__AIM OF THE EXERCISE__: Here is a block of records. Copy every line in it that includes "result".

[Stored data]
Q: What does SG4 give for CdPb3Se4 (space group #139)?
A: The volume is 27 Å³ per atom.

Task: estimate the PBEsol result for PtFe6Mn (space group #25) (on the lattice of MnFe6Ni).
Answer: magnetic moment per atom 1.9 μB/atom

Q: What does r2SCAN give for GaPd2SrP (space group #107)?
A: The ΔHf is -0.9 eV per atom.

Q: What does r2SCAN+D4 give for CH5NO2 (space group #7)?
A: The volume is 9 Å³ per atom.

Q: What does WC give for ordered RbAlSe1.5S0.5 (space group #1) (at 3 GPa)?
A: The theoretical Eg is 2.9 eV.

Q: What does HSE06+D3(BJ) give for orthorhombic benzene (C6H6) (+2.25% biaxial strain in the (010) plane)?
A: The average electron effective mass is 2.43 m_e.

Q: What does GW (G₀W₀@r2SCAN) give for MgNa2SnS4 (space group P-42m) (on the lattice of MgAg2SnS4)?
A: The theoretical minimum direct band gap is 3.855 eV.

Task: estimate the PBEsol result for CoVAl (space group I4mm).
Answer: incompressibility 187 GPa

Task: estimate the r2SCAN+rVV10 result for In2O3 (space group #36) (-1.5% biaxial strain in the (001) plane).
Answer: volume 18 Å³ per atom
Experiment gives unstrained In2O3 (R-3c) a volume of 12.61 Å³/atom (diffraction).

Q: What does HSE06 give for Mg2Pd6B (space group #225)?
A: The density of states N(E) averaged over approximately EF ± 0.2 eV is 0.183 states/eV per atom.

Task: estimate the MACE-MPA-0 (machine-learned potential) result for AlAgPtSc (space group #216).
Answer: incompressibility 122 GPa

Q: What does mBEEF give for ZnS (space group Cmcm)?
A: The average electron effective mass is 0.54 m_e.
In the lab, ZnS (F-43m) shows an electron mass of 0.2 m_e (infrared cyclotron resonance in pulsed fields).

Task: estimate the PBEsol result for CuNbO3 (space group C2/m) (+0.5% uniaxial strain along [001]).
Answer: theoretical Eg 1.1 eV
In experiments on unstrained CuNbO3 (C2/m), the band gap is 2.0 eV (approximate value).

Task: estimate the r2SCAN result for ordered RbPbP0.5As0.5 (space group #156).
Answer: Debye characteristic temperature from elastic data 164.1 K

Q: What does LDA give for HgSn2PbTe4 (space group #10)?
A: The density of states N(E) averaged over approximately EF ± 0.4 eV is 0.321 states/eV per atom.

Q: What does PET-OMat-S (machine-learned potential) give for Ni4Al (space group I4/m)?
A: The elastic constant C44 is 116.2 GPa, the Poisson's ratio (Voigt–Reuss–Hill average) is 0.314, the longitudinal wave speed cL in a polycrystal is 6.132 km s⁻¹, the polycrystalline transverse sound velocity is 3.193 km s⁻¹ and the Debye characteristic temperature from elastic data is 476.0 K.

__SOLUTION TO THIS PROBLEM__:
Task: estimate the PBEsol result for PtFe6Mn (space group #25) (on the lattice of MnFe6Ni).
Task: estimate the PBEsol result for CoVAl (space group I4mm).
Task: estimate the r2SCAN+rVV10 result for In2O3 (space group #36) (-1.5% biaxial strain in the (001) plane).
Task: estimate the MACE-MPA-0 (machine-learned potential) result for AlAgPtSc (space group #216).
Task: estimate the PBEsol result for CuNbO3 (space group C2/m) (+0.5% uniaxial strain along [001]).
Task: estimate the r2SCAN result for ordered RbPbP0.5As0.5 (space group #156).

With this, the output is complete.